Opinion
July 3, 1972
Eve Cary for petitioners.
J. Lee Rankin, Corporation Counsel ( Francis J. McNamee of counsel), for respondents.
Petitioners bring this article 78 proceeding to excise from the test specifications for audio-visual aid technician the requirement that an applicant lift a 25-pound dumbbell with one hand and a 20-pound dumbbell with the other, and to require respondents to certify petitioners for that position. It is contended that the weight lifting requirement is unconstitutional in that it unfairly discriminates against women.
In large part the facts are conceded. For some years both petitioners were employed as provisionals at Hunter College in the title of audio-visual aid technician. Petitioner Sontag, although employed in that title, actually performed the duties of a graphic artist, designing posters and titles for film strips, making charts, drawings, set decorations, transparencies, photographs and slides and performing other similar duties. Petitioner Stepinoff generally performed the duties of the title. However, those duties were performed in a single, specified school and did not entail substantial movement of the equipment connected with the job.
In January, 1972, the Civil Service Commission gave an examination for the position of audio-visual aid technician. In preparation for the examination, the commission, on July 26, 1971, caused a survey to be made of the tasks actually performed by such a technician. Based on the actual work observed a report was prepared as the basis for the formulation of job specifications. Inasmuch as it was contemplated that the assignment would have to be performed by a single technician at various schools, the report included, among the duties to be performed, the delivery and pick-up of equipment.

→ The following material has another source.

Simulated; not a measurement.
{"formula": "MoS2", "space_group": "R3m", "property": "a dopant's or impurity's charge states, levels and formation energy", "of": {"defect": "Al on Mo's site"}, "series": ["Guests on Mo's site in MoS2 (R3m)", "Al on Mo's site in different crystals"], "results": {"r²SCAN+rVV10": {"method": {"name": "r²SCAN+rVV10 supercell at one k-point, searched from several starting structures in PBEsol, corrected for its size, and set against HSE06's band edges, with the energies of the states that are stable or nearly so from a larger supercell of 96 atoms at four k-points", "program": "VASP 6.6.1 for the supercells and the alignment of the band edges, and our DFT code for the host's permittivities, gap in HSE06 and competing phases, with our own scripts for the search, the relaxations and the size correction", "known_error": "As it's run here, 23 levels of single acceptors were 0.20 eV from measured ones on average, or 48% of their mean depth, and mostly too deep. It gave no value for 1 more, which may be the harder ones. The tests of the method as it's run here weren't blind: the calculation, and our rules for which values count, were refined after results on those cases had been seen, though nothing was fitted to them. With earlier builds and no larger supercell, a blind test missed our pass mark on 15 acceptors, whose depths were 0.20 eV from measured ones on average (75% of the mean depth), and mostly too large. Formation energies were checked only for 8 interstitial 3d metals in Si, and were 0.43 eV (16%) from measured ones on average, and mostly too low.", "formation_energies": "They are VASP's, all lowered by 0.02 eV, which is our DFT code's difference from it on single points at a charge of −1, each with its own elements. That is because VASP's PAW files here are lighter."}, "values": {"host_band_gap_in_HSE06_eV": 1.43, "stable_charges": [0, -1, -2, -3], "transition_levels": [{"charges": "0/-1", "above_valence_band_eV": 0.38, "below_conduction_band_eV": 1.05}, {"charges": "-1/-2", "above_valence_band_eV": 0.86, "below_conduction_band_eV": 0.57}, {"charges": "-2/-3", "above_valence_band_eV": 1.33, "below_conduction_band_eV": 0.1}], "formation_energy_with_fermi_level_at_valence_band_top_eV": {"+1": 3.7, "0": 3.29, "-1": 3.67, "-2": 4.53, "-3": 5.86}, "formation_energy_with_fermi_level_in_mid_gap_eV": 2.96, "growth_for_these_energies": {"favours_the_defect": "most", "chemical_potentials_from_elements_at_0_K_eV": {"Al": -3.15, "Mo": -2.97}, "in_equilibrium_with": ["elemental S", "solid Al₂S₃ from the Materials Project"]}, "unpaired_electrons": {"0": null, "-1": null, "-2": 1, "-3": 0}, "capture_of_a_carrier": {"check_of_the_relaxation_energy": {"method": "r²SCAN+rVV10 in VASP, on its own structures,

The physically taxing job enumerations which were specified were: (1) lifting of projectors weighing approximately 25 lbs.; (2) carrying the projector from the storage area to a car and from the car into the school; and (3) driving a car in the performance of duties.

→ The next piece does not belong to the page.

Structures were converged on r²SCAN+rVV10's own forces, to 0.03 eV/Å unless a doubt says otherwise, by our optimiser, in which a learned potential only chooses the next point. Each energy is then a single point with a search for lower electronic states, magnetic ones included. The values in HSE06-D3(BJ), rev-vdW-DF2 and RPBE are such single points on r²SCAN+rVV10's structures, and not those methods' own minima or saddles. RPBE has no dispersion term, so can put a state that dispersion binds, as it does a large adsorbed molecule, far too high.", "search": "Paths were searched with the potential PET-MAD (PET-MAD-S 1.6, learned from r²SCAN without spin), with D3(BJ) added. From 3 choices of reacting atoms it relaxed 96 poses with the bonds half made, tried to climb from 3 of them to saddles, and drove the bonds from 10 other starts, and found 13 paths, repeats included. 4 of the lowest paths were then tried in DFT. The record gives one that runs downhill from the gas if there is one, and otherwise the lowest, preferring those without side reactions. Each saddle has a negative curvature in DFT, and was followed down on both sides. A lower path, or another reaction altogether, may exist.", "clusters": "A value “on a cluster” is the slab's in HSE06-D3(BJ), plus the named method's less HSE06-D3(BJ)'s on H14Ge6Si3, which is cut from each structure around the reacting atoms, with H on its 12 cut bonds. A gas is its own cluster. Those runs are our DFT code's, all-electron and scalar-relativistic, with the functionals in x2c-TZVPPall with added diffuse functions, and with no counterpoise correction. Whatever the cluster leaves out, such as most of a molecule's binding by dispersion, stays the hybrid's. As a test of the cut, the change from r²SCAN+rVV10 to HSE06-D3(BJ) in the barrier differs by 0.02 eV between cluster and slab, or 1% of that value.", "zero_point_terms": "They are harmonic, from the vibrations of 8 atoms at and around the reacting bonds, with all the others held."}, "known_errors": ["This sort of step missed our check against measurements. Against 6 measured barriers to the desorption of H₂ from Si, Ge and diamond, and of HCl and HBr from Ge, with zero-point terms added and the lowest of our mechanisms for each, r²SCAN+rVV10 was off by 0.33 eV on average (15% of their mean size), and too high in 4. On the same structures the error was 0.34 eV (15%) in HSE06-D3(BJ), 0.43 eV (19%) in rev-vdW-DF2, 0.49 eV (21%) in RPBE. Of 8 differences over 0.3 eV between those cases, r²SCAN+rVV10 had the right sign in 8, and was off by 0.63 eV (39%) on average. Most of the references rest on desorption peaks with an assumed prefactor, and are uncertain by about 15%. The largest misses, on diamond, are each for one mechanism. For silicon's dihydrides the lower mechanism, in which both H leave one Si atom, was added after the other had missed by 0.65 eV (34%).", "In 94 random steps of this kind, a second search with two to four times the tries found a path more than 0.1 eV lower, or one with no barrier, in 6, where barriers averaged 1.0 eV. Six slower ones hadn't ended, and neither search can find a mechanism that wasn't among its routes.", "On our structures, mostly of non-metals, VASP's single points repeated 133 of r²SCAN+rVV10's barriers to 0.008 eV on average (1% of their mean size), and 159 reaction energies to 0.012 eV (1%). A finer k-mesh moved such values by under 0.01 eV on average (under 1%), and by 0.17 eV at most.", "Energies are electronic ones, extrapolated to no smearing, with no zero-point, thermal or entropy terms and no spin–orbit coupling. They hold for this slab and coverage, and the slab's size wasn't varied for this case."], "reacting_bonds": {"site_and_mechanism": "the two groups join and leave", "bonds_to_form": ["H159–H160"], "bonds_to_break": ["Si11–H159", "Si12–H160"], "pairs_that_the_search_drew_together": ["Si12–H159"]}, "outcome": "One saddle was found on the path.", "values": [{"quantity": "barrier", "definition": "The energy of the saddle less that of the surface before the step.", "eV": {"r²SCAN+rVV10": 2.67, "HSE06-D3(BJ)": 2.63, "rev-vdW-DF2": 2.45, "RPBE": 2.47, "ωB97M-V on a cluster": 2.87}, "agreement": "The slab's 3 methods with dispersion span 0.22 eV, or 8% of r²SCAN+rVV10's value.", "zero_point_term_to_add_eV": {"r²SCAN+rVV10": -0.1}}, {"quantity": "reverse barrier", "definition": "The energy of the saddle less that of the path's end.", "eV": {"r²SCAN+rVV10": 0.54, "HSE06-D3(BJ)": 0.57, "rev-vdW-DF2": 0.68, "RPBE": 0.76, "ωB97M-V on a cluster": 0.69}, "agreement": "The slab's 3 methods with dispersion span 0.14 eV, or 26% of r²SCAN+rVV10's value.", "zero_point_term_to_add_eV": {"r²SCAN+rVV10": 0.01}}, {"quantity": "reaction energy", "definition": "The energy of the products apart less that of the surface before the step. It's negative where the step releases energy. The surface after is the lowest of 3 relaxed forms.", "eV": {"r²SCAN+rVV10": 2.17, "HSE06-D3(BJ)": 2.15, "rev-vdW-DF2": 1.83, "RPBE": 1.7, "ωB97M-V on a cluster": 2.26}, "agreement": "The slab's 3 methods with dispersion agree on the sign, and span 0.34 eV, or 16% of r²SCAN+rVV10's value. RPBE, without dispersion, has the same sign as r²SCAN+rVV10.", "zero_point_term_to_add_eV": {"r²SCAN+rVV10": -0.16}}, {"quantity": "reaction energy before anything leaves", "definition": "The energy of the path's end less that of the surface before the step.", "eV": {"r²SCAN+rVV10": 2.12, "HSE06-D3(BJ)": 2.07, "rev-vdW-DF2": 1.77, "RPBE": 1.72, "ωB97M-V on a cluster": 2.18}, "agreement": "The slab's 3 methods with dispersion agree on the sign, and span 0.35 eV, or 17% of r²SCAN+rVV10's value. RPBE, without dispersion, has the same sign as r²SCAN+rVV10.", "zero_point_term_to_add_eV": {"r²SCAN+rVV10": -0.11}}, {"quantity": "desorption energy of what leaves", "definition": "The energy of the products apart less that of the path's end. It includes the surface's relaxation afterwards, and no barrier to it was searched for.", "eV": {"r²SCAN+rVV10": 0.05, "HSE06-D3(BJ)": 0.08, "rev-vdW-DF2": 0.06, "RPBE": -0.01, "ωB97M-V on a cluster": 0.08}, "agreement": "The slab's 3 methods with dispersion agree on the sign, and span 0.03 eV.", "zero_point_term_to_add_eV": {"r²SCAN+rVV10": -0.05}}], "rate_constants": {"about": "log₁₀ of rates in s⁻¹ over one saddle at one site, by harmonic transition-state theory. Each takes its method's energies, and r²SCAN+rVV10's quantum vibrations of the atoms that the zero-point terms cover, with those under 50 cm⁻¹ raised to that. The spread is that of the methods with dispersion. It isn't the whole error, since tunnelling, other paths, anharmonic motion and the other atoms' entropy are left out. None is given where a barrier is too low for the theory, or from a molecule that the method binds by under 3kT. They haven't been checked against measurements, and aren't rates of growth or etching.", "tables": [{"of": "From the surface before the step over the saddle.", "rates": [{"celsius": 300, "log10_per_second": {"r²SCAN+rVV10": -9.4, "HSE06-D3(BJ)": -9.1, "rev-vdW-DF2": -7.5, "RPBE": -7.7, "ωB97M-V on a cluster": -11.2}, "spread_in_decades": 3.7}, {"celsius": 400, "log10_per_second": {"r²SCAN+rVV10": -6.0, "HSE06-D3(BJ)": -5.7, "rev-vdW-DF2": -4.4, "RPBE": -4.5, "ωB97M-V on a cluster": -7.5}, "spread_in_decades": 3.1}, {"celsius": 500, "log10_per_second": {"r²SCAN+rVV10": -3.5, "HSE06-D3(BJ)": -3.2, "rev-vdW-DF2": -2.1, "RPBE": -2.2, "ωB97M-V on a cluster": -4.8}, "spread_in_decades": 2.7}]}]}, "notes": ["HSE06-D3(BJ)'s values, and those on a cluster that build on them, are less sure, since the program warned of the path's end and the surface after the step (dispersion reference change)."], "states": {"about": "All of these are r²SCAN+rVV10's, unless a key names another method. An atom's number is its place in the cell, and a bonded neighbour is any atom within about 1.3 times the sum of the covalent radii, which at a saddle can be a mere contact. Energies count from the surface before the step, with any arriving gas far away. An imaginary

Predicated upon this report the job specifications included a physical test, consisting of two subtests: "a dumbbell lift subtest and an agility subtest. In the dumbbell lift subtest, candidates will be required, by sheer muscular effort, to raise a 25 pound dumbbell with one hand and then a 20 pound dumbbell with the other from a stop position at the shoulder to full arm vertical extension. In the agility subtest candidates will be required to scale a vault box 3 feet high, sprint 3 yards to a maze of obstacles and dodge through and sprint back 9 yards to the starting position within 20 seconds."

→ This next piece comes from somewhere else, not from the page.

0.4305], ["Ga", 0.1667, 0.1667, 0.4305], ["Ga", 0.3333, 0.5, 0.4305], ["Ga", 0.5, 0.8333, 0.4305], ["Ga", 0.5, 0.3333, 0.4305], ["Ga", 0.6667, 0.6667, 0.4305], ["Ga", 0.8333, 1.0, 0.4305], ["Ga", 0.6667, 0.1667, 0.4305], ["Ga", 0.8333, 0.5, 0.4305], ["Ga", 0.0, 0.8333, 0.4305], ["Ga", 1.0, 0.3333, 0.4305], ["N", 0.0, 0.5, 0.4169], ["N", 0.1667, 0.8333, 0.4169], ["N", 0.0, 0.0, 0.4169], ["N", 0.1667, 0.3333, 0.4169], ["N", 0.3333, 0.6667, 0.4169], ["N", 0.3333, 0.1667, 0.4169], ["N", 0.5, 0.5, 0.4169], ["N", 0.6667, 0.8333, 0.4169], ["N", 0.5, 0.0, 0.4169], ["N", 0.6667, 0.3333, 0.4169], ["N", 0.8333, 0.6667, 0.4169], ["N", 0.8333, 0.1667, 0.4169], ["Ga", 0.0, 0.5, 0.3753], ["Ga", 0.1667, 0.8333, 0.3753], ["Ga", 0.0, 0.0, 0.3753], ["Ga", 0.1667, 0.3333, 0.3753], ["Ga", 0.3333, 0.6667, 0.3753], ["Ga", 0.3333, 0.1667, 0.3753], ["Ga", 0.5, 0.5, 0.3753], ["Ga", 0.6667, 0.8333, 0.3753], ["Ga", 0.5, 0.0, 0.3753], ["Ga", 0.6667, 0.3333, 0.3753], ["Ga", 0.8333, 0.6667, 0.3753], ["Ga", 0.8333, 0.1667, 0.3753], ["N", 0.1667, 0.6667, 0.3617], ["N", 0.3333, 1.0, 0.3617], ["N", 0.1667, 0.1667, 0.3617], ["N", 0.3333, 0.5, 0.3617], ["N", 0.5, 0.8333, 0.3617], ["N", 0.5, 0.3333, 0.3617], ["N", 0.6667, 0.6667, 0.3617], ["N", 0.8333, 1.0, 0.3617], ["N", 0.6667, 0.1667, 0.3617], ["N", 0.8333, 0.5, 0.3617], ["N", 0.0, 0.8333, 0.3617], ["N", 1.0, 0.3333, 0.3617], ["H", 0.3333, 1.0, 0.3401], ["H", 0.1667, 0.1667, 0.3401], ["H", 0.3333, 0.5, 0.3401], ["H", 0.5, 0.8333, 0.3401], ["H", 0.6667, 0.6667, 0.3401], ["H", 0.6667, 0.1667, 0.3401], ["H", 0.8333, 0.5, 0.3401], ["H", 0.0, 0.8333, 0.3401], ["H", 1.0, 0.3333, 0.3401], ["Ga", 0.0028, 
{"agree": 4, "disagree": 0}, "on_each_pair's_order": {"agree": 0, "disagree": 0, "too_close_to_tell": 6}, "mean_difference": 0.0, "mean_absolute_difference_as_percent_of_the_mean_size": 0.0, "mean_absolute_difference_in_changes_between_members_as_percent_of_their_mean_size": null}, "optB88-vdW against rev-vdW-DF2": {"on_each_member's_sign": {"agree": 4, "disagree": 0}, "on_each_pair's_order": {"agree": 0, "disagree": 0, "too_close_to_tell": 6}, "mean_difference": 0.0, "mean_absolute_difference_as_percent_of_the_mean_size": 0.0, "mean_absolute_difference_in_changes_between_members_as_percent_of_their_mean_size": null}}}, {"quantity": "the lowest temperature at which the precursor by itself goes on depositing if its carbon can also become graphite with no barrier, in K", "methods_and_checks": ["Our own mean-field simulations of thermal ALD on one face of the film, every 25 °C from 50 to 650 °C, with rate constants from plane-wave DFT: rev-vdW-DF2's structures and vibrations, and each functional's single points. Doses are 10 Pa of the precursor for 2 s and 100 Pa of each co-reactant for 10 s. optB88-vdW is close kin to rev-vdW-DF2, and RPBE has no dispersion, which can give a molecule a false barrier to landing. The model has only the film's own surface and buries free carbon only where a quantity says so, so it can miss the decomposition that ends a real window. It assumes that by-products never return, so that an uphill cycle can run, that a dose of Si or B limits itself, and that just one layer of a compound film can react in a cycle, and mixes freely. It also assumes that H and a co-reactant's own species don't crowd the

Both petitioners took and passed the written examination. In a field of 43 candidates Stepinoff placed 11th while Sontag placed 32nd. However, both failed the dumbbell lift physical test. As a result, and in accordance with the job specifications, they were graded as failed on the entire test. It is their contention that the physical tests to which they were subjected are not job-related and, by consequence, under title VII of the Civil Rights Act of 1964 (U.S. Code, tit. 42, § 2000e et seq.) and regulations adopted by the Equal Employment Opportunity Commission pursuant thereto ( 35 Fed. Reg. 12333), these tests are discriminatory and violative of the equal protection clause of the Federal Constitution ( Griggs v. Duke Power Co., 401 U.S. 424).
We start with the premise that any job specification which operates to exclude any segment of society and which cannot be shown to be job related is prohibited ( Griggs v. Duke Power Co., supra, p. 431). It is conceded that the audio-visual equipment required to be carried by a technician weighs approximately 40 pounds. It cannot be argued, therefore, that no test of physical strength was appropriate. While there may be dispute as to the particular physical tests to which applicants might be required to submit, there can be no gainsaying the right of the Civil Service Commission to require such a test. Once the validity of the particular type of examination is established, the selection of the precise form that the test shall take is a discretionary matter. Unless such selection can be shown to be so unreasonable as to be arbitrary or capricious, this court is without power to substitute its judgment for that of the commission.
In the circumstances of this case, it cannot be said that the weight-lifting test selected by the commission was arbitrary or capricious. It was clearly related to some part of the job required to be performed. Within the meaning of the Equal Employment Opportunities Commission guidelines, it was not discriminatory, nor did it deprive petitioners of equal protection of the laws.
The application is, therefore, denied.